— TASK REQUIREMENTS —
Copy each line of the data exactly. Leave nothing out.

— PROVIDED MATERIAL —
* * * * * * * * *

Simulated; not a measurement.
{"formula": "Ca2YNbO6", "space_group": "Pc", "property": "Bader charges", "method": {"name": "r²SCAN, with Bader's analysis of the density", "program": "our DFT code", "known_error": "In our tests on over 100 crystals, our DFT code's and VASP's mean charges of an element differed by 0.01 e in the median, and by about 0.3 e at most, in perchlorates, where our DFT code's match a calculation with all the electrons."}, "notes": ["A Bader charge is not an oxidation state: in a salt it's usually smaller, and in an alloy it also counts how the atoms share the space.", "Our own script averages the atoms' charges, and gives any maximum of the density on a bond between two like atoms of a non-metal or metalloid to those atoms.", "The remaining notes are on the crystal's structure and ground state.", "In a wide-gap oxide of Ti, V, Nb, Ta, Mo or W, the gap in r²SCAN is typically 0 to 15% below the measured edge of absorption, by our tests."], "caution": "The crystal's structure or ground state is in some doubt; see the notes after the results.", "values": {"mean_charges_e": {"Ca": 1.58, "Y": 2.23, "Nb": 2.86, "O": -1.38}, "mean_basin_volumes_Å3": {"Ca": 11.6, "Y": 12.7, "Nb": 8.8, "O": 14.3}}, "structure": {"cell": {"a": 5.54, "b": 5.837, "c": 9.735, "beta": 124.07}, "sites": [["Ca", "2a", 0, 0.1966, 0], ["Ca", "2a", 0.2326, 0.2496, 0.7476], ["Y", "2a", 0.4554, 0.3074, 0.4831], ["Nb", "2a", 0.7357, 0.2421, 0.2506], ["O", "2a", 0.0032, 0.4867, 0.8366], ["O", "2a", 0.0937, 0.067, 0.3165], ["O", "2a", 0.3945, 0.4101, 0.2111], ["O", "2a", 0.515, 0.0568, 0.6774], ["O", "2a", 0.6236, 0.3193, 0.0247], ["O", "2a", 0.8294, 0.1813, 0.4822]], "relaxed_in": "r²SCAN", "starting_structure": "a guess, made by putting other elements into another crystal's structure, and relaxing or resizing it with learned potentials"}, "ground_state": {"method": "r²SCAN", "program": "our DFT code", "energy_above_hull_meV_per_atom": 21, "magnetic_order": "none"}, "notes_on_the_results": {"notes": ["The remaining notes are on the crystal's structure and ground state.", "Another structure of this formula, one from the Materials Project in space group P2_1/c, lies 11 meV per atom below the crystal."]}, "run_times": {"this_property": ["Our DFT code, r²SCAN single point with Bader charges (20 atoms, 150 k-points): 16 s on 16 vCPUs (Intel Xeon)."]}}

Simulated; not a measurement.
{"formula": "Zn2GeAs3", "space_group": "Cc", "property": "band gap", "method": {"name": "HSE06, without phonons or spin–orbit coupling", "program": "dft", "known_error": "In our tests HSE06 closed several narrow gaps, of up to 0.3 eV, and an optical one of 0.75 eV. A zero can also be false where the real crystal has a lower symmetry."}, "values": {"band_gap_eV": 0.0}, "structure": {"cell": {"a": 6.929, "b": 12.002, "c": 6.826, "beta": 109.23}, "sites": [["Zn", "4a", 0, 0.0828, 0], ["Zn", "4a", 0.0071, 0.2507, 0.5], ["Ge", "4a", 0.0109, 0.4163, 0.0059], ["As", "4a", 0.3761, 0.083, 0.125], ["As", "4a", 0.3795, 0.2491, 0.6216], ["As", "4a", 0.3806, 0.4151, 0.1223]], "relaxed_in": "r²SCAN", "starting_structure": "a calculated one from the Alexandria database"}, "ground_state": {"method": "r²SCAN", "program": "dft", "energy_above_hull_meV_per_atom": 60, "band_gap_eV": 0.0, "magnetic_order": "none"}, "run_times": {"this_property": ["HSE06 single point with band energies (12 atoms, 4×4×4 k-mesh, bands at 5 k-points): 3.8 min on 16 vCPUs (AMD EPYC)."]}}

* * * * * * * * *

— REPLY —
Simulated; not a measurement.
{"formula": "Ca2YNbO6", "space_group": "Pc", "property": "Bader charges", "method": {"name": "r²SCAN, with Bader's analysis of the density", "program": "our DFT code", "known_error": "In our tests on over 100 crystals, our DFT code's and VASP's mean charges of an element differed by 0.01 e in the median, and by about 0.3 e at most, in perchlorates, where our DFT code's match a calculation with all the electrons."}, "notes": ["A Bader charge is not an oxidation state: in a salt it's usually smaller, and in an alloy it also counts how the atoms share the space.", "Our own script averages the atoms' charges, and gives any maximum of the density on a bond between two like atoms of a non-metal or metalloid to those atoms.", "The remaining notes are on the crystal's structure and ground state.", "In a wide-gap oxide of Ti, V, Nb, Ta, Mo or W, the gap in r²SCAN is typically 0 to 15% below the measured edge of absorption, by our tests."], "caution": "The crystal's structure or ground state is in some doubt; see the notes after the results.", "values": {"mean_charges_e": {"Ca": 1.58, "Y": 2.23, "Nb": 2.86, "O": -1.38}, "mean_basin_volumes_Å3": {"Ca": 11.6, "Y": 12.7, "Nb": 8.8, "O": 14.3}}, "structure": {"cell": {"a": 5.54, "b": 5.837, "c": 9.735, "beta": 124.07}, "sites": [["Ca", "2a", 0, 0.1966, 0], ["Ca", "2a", 0.2326, 0.2496, 0.7476], ["Y", "2a", 0.4554, 0.3074, 0.4831], ["Nb", "2a", 0.7357, 0.2421, 0.2506], ["O", "2a", 0.0032, 0.4867, 0.8366], ["O", "2a", 0.0937, 0.067, 0.3165], ["O", "2a", 0.3945, 0.4101, 0.2111], ["O", "2a", 0.515, 0.0568, 0.6774], ["O", "2a", 0.6236, 0.3193, 0.0247], ["O", "2a", 0.8294, 0.1813, 0.4822]], "relaxed_in": "r²SCAN", "starting_structure": "a guess, made by putting other elements into another crystal's structure, and relaxing or resizing it with learned potentials"}, "ground_state": {"method": "r²SCAN", "program": "our DFT code", "energy_above_hull_meV_per_atom": 21, "magnetic_order": "none"}, "notes_on_the_results": {"notes": ["The remaining notes are on the crystal's structure and ground state.", "Another structure of this formula, one from the Materials Project in space group P2_1/c, lies 11 meV per atom below the crystal."]}, "run_times": {"this_property": ["Our DFT code, r²SCAN single point with Bader charges (20 atoms, 150 k-points): 16 s on 16 vCPUs (Intel Xeon)."]}}

Simulated; not a measurement.
{"formula": "Zn2GeAs3", "space_group": "Cc", "property": "band gap", "method": {"name": "HSE06, without phonons or spin–orbit coupling", "program": "dft", "known_error": "In our tests HSE06 closed several narrow gaps, of up to 0.3 eV, and an optical one of 0.75 eV. A zero can also be false where the real crystal has a lower symmetry."}, "values": {"band_gap_eV": 0.0}, "structure": {"cell": {"a": 6.929, "b": 12.002, "c": 6.826, "beta": 109.23}, "sites": [["Zn", "4a", 0, 0.0828, 0], ["Zn", "4a", 0.0071, 0.2507, 0.5], ["Ge", "4a", 0.0109, 0.4163, 0.0059], ["As", "4a", 0.3761, 0.083, 0.125], ["As", "4a", 0.3795, 0.2491, 0.6216], ["As", "4a", 0.3806, 0.4151, 0.1223]], "relaxed_in": "r²SCAN", "starting_structure": "a calculated one from the Alexandria database"}, "ground_state": {"method": "r²SCAN", "program": "dft", "energy_above_hull_meV_per_atom": 60, "band_gap_eV": 0.0, "magnetic_order": "none"}, "run_times": {"this_property": ["HSE06 single point with band energies (12 atoms, 4×4×4 k-mesh, bands at 5 k-points): 3.8 min on 16 vCPUs (AMD EPYC)."]}}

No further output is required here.